## WHAT IS NEEDED
Copy whichever lines of the data hold the word "Cmcm".

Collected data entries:
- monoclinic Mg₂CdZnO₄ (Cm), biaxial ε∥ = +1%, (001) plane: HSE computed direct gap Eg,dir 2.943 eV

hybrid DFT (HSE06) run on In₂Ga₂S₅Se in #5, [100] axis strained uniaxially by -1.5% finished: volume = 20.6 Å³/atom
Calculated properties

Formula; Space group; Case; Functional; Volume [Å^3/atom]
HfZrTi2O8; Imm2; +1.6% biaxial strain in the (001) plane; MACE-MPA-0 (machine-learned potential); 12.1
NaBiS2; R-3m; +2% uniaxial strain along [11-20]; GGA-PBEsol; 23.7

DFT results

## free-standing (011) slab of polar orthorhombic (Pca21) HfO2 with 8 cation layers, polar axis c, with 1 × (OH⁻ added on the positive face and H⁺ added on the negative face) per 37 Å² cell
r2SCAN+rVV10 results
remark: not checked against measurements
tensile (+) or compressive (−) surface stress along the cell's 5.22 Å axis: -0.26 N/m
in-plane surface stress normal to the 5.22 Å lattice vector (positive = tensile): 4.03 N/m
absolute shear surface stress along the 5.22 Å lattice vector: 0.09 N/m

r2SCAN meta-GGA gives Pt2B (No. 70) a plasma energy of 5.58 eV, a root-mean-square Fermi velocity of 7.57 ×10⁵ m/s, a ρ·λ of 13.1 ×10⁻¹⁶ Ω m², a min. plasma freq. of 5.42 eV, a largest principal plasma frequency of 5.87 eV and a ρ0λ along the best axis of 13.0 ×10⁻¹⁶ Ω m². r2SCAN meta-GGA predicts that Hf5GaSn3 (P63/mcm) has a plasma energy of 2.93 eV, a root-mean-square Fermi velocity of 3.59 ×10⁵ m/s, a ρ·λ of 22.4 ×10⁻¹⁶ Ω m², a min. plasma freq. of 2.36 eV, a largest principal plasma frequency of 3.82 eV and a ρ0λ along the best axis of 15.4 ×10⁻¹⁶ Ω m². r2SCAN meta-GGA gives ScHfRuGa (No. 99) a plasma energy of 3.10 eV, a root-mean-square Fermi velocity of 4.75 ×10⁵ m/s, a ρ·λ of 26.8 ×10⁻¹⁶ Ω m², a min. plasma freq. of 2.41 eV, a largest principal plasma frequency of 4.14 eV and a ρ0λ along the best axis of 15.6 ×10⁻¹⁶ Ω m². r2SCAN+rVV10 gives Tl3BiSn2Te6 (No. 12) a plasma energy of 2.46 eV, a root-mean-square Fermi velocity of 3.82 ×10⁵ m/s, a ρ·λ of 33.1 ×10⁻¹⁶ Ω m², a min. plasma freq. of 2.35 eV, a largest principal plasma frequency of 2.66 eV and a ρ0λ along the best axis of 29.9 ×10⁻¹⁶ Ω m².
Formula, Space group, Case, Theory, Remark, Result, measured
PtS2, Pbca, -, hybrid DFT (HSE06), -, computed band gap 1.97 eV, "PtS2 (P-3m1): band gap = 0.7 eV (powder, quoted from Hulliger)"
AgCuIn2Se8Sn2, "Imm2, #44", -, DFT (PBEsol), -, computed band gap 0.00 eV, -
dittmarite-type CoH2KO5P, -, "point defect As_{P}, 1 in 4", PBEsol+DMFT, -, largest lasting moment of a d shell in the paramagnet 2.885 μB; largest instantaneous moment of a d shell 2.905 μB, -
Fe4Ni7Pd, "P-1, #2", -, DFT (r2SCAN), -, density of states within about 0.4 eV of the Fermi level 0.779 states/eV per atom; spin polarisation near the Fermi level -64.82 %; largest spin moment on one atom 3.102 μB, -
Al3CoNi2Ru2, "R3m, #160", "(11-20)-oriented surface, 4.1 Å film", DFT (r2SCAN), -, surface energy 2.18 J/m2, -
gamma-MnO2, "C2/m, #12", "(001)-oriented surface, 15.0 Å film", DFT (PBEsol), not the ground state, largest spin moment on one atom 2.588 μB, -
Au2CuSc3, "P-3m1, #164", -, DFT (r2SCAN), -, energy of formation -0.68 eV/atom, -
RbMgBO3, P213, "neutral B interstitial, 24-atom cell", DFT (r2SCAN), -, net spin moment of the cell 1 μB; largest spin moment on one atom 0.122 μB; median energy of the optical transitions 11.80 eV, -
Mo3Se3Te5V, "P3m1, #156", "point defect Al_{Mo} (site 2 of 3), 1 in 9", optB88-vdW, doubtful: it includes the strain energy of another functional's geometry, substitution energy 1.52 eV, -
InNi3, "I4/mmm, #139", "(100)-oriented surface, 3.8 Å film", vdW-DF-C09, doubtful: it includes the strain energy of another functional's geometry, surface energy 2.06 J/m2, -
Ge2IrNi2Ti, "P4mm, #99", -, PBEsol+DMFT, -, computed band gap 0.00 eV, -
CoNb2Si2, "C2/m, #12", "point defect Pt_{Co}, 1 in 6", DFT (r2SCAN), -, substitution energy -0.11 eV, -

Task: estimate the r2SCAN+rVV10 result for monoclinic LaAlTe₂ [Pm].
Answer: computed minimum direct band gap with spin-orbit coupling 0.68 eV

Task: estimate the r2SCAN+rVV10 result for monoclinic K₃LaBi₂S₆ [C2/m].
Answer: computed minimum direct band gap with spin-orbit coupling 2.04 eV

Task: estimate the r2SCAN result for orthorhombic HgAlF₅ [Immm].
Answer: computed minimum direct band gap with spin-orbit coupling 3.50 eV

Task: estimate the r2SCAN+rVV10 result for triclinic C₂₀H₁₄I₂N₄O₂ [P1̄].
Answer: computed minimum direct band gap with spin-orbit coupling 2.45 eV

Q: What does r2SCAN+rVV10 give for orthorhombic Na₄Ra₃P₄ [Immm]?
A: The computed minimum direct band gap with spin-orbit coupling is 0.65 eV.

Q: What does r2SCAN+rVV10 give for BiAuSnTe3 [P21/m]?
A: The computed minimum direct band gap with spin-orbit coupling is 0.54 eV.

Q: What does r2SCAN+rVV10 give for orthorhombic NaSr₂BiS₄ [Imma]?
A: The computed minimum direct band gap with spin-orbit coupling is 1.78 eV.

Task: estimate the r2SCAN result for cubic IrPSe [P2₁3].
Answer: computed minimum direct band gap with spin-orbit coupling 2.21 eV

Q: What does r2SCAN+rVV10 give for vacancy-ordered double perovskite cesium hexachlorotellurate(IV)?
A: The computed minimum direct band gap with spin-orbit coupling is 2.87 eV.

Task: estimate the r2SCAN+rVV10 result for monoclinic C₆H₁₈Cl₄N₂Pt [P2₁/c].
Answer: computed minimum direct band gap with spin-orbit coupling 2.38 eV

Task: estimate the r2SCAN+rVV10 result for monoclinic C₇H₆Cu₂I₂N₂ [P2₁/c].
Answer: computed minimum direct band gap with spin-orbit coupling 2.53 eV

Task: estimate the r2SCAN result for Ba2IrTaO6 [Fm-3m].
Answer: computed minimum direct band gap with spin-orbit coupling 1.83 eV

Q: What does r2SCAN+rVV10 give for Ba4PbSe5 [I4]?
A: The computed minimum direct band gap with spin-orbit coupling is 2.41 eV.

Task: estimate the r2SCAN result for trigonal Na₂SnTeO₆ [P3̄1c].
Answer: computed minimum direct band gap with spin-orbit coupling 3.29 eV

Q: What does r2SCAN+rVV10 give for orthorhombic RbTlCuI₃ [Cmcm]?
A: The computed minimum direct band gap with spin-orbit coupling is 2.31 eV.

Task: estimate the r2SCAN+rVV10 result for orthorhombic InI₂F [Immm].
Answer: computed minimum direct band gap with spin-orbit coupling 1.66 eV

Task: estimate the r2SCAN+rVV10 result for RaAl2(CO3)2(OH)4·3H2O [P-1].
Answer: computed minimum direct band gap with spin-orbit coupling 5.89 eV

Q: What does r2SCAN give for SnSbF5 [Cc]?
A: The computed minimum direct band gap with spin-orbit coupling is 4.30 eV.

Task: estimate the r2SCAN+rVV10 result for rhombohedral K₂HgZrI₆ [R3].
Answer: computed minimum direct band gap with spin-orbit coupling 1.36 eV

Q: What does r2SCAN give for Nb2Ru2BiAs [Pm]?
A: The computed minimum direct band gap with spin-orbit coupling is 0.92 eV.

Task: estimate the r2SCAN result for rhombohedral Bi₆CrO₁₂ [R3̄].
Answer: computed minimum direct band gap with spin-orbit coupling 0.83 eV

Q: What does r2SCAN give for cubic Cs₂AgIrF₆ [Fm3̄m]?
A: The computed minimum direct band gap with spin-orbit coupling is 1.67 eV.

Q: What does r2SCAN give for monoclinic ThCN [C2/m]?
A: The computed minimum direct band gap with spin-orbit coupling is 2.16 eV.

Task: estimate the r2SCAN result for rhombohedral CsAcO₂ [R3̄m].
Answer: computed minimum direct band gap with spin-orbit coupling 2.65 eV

...

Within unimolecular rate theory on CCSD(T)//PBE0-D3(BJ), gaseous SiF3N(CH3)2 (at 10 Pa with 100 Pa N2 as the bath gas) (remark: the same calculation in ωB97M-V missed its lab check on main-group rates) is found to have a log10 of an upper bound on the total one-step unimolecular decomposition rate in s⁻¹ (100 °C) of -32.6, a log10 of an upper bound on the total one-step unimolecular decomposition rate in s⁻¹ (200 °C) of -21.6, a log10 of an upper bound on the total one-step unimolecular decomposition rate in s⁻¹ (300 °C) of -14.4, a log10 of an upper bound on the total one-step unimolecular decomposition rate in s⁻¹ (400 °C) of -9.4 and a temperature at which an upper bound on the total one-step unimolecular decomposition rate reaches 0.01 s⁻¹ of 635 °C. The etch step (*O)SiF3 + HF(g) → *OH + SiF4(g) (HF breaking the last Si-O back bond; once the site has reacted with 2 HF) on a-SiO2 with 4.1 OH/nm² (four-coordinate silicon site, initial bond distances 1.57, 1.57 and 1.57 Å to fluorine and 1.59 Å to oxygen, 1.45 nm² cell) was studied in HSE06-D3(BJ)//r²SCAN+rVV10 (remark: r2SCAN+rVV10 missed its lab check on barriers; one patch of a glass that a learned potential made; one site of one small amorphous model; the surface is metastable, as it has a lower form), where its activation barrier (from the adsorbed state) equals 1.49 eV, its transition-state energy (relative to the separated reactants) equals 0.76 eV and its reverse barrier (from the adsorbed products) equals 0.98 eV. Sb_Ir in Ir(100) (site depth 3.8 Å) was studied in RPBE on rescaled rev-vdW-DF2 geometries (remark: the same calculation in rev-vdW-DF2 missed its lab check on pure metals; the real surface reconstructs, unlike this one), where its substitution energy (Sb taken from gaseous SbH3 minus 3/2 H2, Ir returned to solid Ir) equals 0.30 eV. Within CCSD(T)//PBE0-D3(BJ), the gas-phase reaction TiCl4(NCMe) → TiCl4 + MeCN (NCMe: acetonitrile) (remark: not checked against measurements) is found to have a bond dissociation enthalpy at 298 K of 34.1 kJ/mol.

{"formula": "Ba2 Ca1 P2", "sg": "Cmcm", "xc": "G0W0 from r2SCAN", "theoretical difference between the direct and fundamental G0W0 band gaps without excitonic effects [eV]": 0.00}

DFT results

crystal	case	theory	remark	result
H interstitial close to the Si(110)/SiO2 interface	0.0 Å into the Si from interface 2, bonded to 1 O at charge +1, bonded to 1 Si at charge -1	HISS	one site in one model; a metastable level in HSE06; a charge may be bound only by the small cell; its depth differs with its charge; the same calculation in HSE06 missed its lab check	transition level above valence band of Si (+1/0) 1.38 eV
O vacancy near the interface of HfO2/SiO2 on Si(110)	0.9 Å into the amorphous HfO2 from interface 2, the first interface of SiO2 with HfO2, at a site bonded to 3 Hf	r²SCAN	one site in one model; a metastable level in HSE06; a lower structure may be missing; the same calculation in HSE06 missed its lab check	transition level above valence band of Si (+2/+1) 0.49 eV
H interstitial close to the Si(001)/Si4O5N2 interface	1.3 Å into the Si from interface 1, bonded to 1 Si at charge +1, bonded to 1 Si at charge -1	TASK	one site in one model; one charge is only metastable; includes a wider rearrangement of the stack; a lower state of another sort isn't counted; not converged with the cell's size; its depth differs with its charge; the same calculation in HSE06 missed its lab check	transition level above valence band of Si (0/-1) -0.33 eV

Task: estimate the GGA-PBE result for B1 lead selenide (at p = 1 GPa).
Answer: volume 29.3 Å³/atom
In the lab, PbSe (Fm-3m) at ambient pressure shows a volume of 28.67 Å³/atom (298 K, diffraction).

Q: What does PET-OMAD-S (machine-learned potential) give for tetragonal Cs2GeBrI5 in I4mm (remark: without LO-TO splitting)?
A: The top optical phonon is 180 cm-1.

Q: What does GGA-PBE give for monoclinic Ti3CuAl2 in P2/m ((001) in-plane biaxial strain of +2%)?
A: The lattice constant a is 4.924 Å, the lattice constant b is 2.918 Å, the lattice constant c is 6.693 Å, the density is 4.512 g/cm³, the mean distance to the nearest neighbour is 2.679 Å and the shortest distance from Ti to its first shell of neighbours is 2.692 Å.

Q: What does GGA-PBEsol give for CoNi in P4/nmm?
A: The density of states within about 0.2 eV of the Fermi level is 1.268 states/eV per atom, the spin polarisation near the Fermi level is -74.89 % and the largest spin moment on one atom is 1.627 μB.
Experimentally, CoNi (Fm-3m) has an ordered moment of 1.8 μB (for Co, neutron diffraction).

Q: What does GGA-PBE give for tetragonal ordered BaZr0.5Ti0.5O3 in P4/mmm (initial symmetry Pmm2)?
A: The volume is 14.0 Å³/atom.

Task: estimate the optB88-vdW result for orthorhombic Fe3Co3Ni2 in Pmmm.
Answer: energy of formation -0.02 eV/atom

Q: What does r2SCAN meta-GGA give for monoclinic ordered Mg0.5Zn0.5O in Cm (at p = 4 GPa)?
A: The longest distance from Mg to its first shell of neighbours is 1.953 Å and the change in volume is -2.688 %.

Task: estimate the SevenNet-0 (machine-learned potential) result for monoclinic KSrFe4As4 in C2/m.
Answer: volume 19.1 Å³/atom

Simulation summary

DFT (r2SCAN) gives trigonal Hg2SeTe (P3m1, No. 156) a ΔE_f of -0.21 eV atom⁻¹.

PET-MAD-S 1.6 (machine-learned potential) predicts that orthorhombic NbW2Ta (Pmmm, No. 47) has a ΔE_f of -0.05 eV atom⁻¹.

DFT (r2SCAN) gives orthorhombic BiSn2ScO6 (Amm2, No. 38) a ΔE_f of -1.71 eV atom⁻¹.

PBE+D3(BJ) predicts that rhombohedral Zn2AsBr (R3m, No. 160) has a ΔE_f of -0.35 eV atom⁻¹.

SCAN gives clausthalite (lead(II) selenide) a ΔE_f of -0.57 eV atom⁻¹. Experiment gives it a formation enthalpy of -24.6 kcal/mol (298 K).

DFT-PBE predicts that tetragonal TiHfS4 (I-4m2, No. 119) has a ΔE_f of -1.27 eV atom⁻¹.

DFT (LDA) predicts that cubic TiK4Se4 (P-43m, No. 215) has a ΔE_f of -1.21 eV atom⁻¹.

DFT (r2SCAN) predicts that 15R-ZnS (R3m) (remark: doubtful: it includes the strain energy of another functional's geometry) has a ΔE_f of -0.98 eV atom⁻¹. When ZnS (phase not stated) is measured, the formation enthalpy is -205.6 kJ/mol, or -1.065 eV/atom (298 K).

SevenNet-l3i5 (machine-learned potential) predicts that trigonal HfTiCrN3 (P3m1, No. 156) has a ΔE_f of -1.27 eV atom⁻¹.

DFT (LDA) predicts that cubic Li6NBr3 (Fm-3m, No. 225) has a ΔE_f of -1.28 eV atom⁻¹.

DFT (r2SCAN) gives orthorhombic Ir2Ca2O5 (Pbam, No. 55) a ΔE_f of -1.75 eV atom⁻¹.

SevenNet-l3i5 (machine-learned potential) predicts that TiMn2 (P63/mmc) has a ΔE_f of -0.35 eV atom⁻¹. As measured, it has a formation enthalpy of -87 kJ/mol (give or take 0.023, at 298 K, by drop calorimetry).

## EXPECTED OUTPUT
Q: What does r2SCAN+rVV10 give for orthorhombic RbTlCuI₃ [Cmcm]?
{"formula": "Ba2 Ca1 P2", "sg": "Cmcm", "xc": "G0W0 from r2SCAN", "theoretical difference between the direct and fundamental G0W0 band gaps without excitonic effects [eV]": 0.00}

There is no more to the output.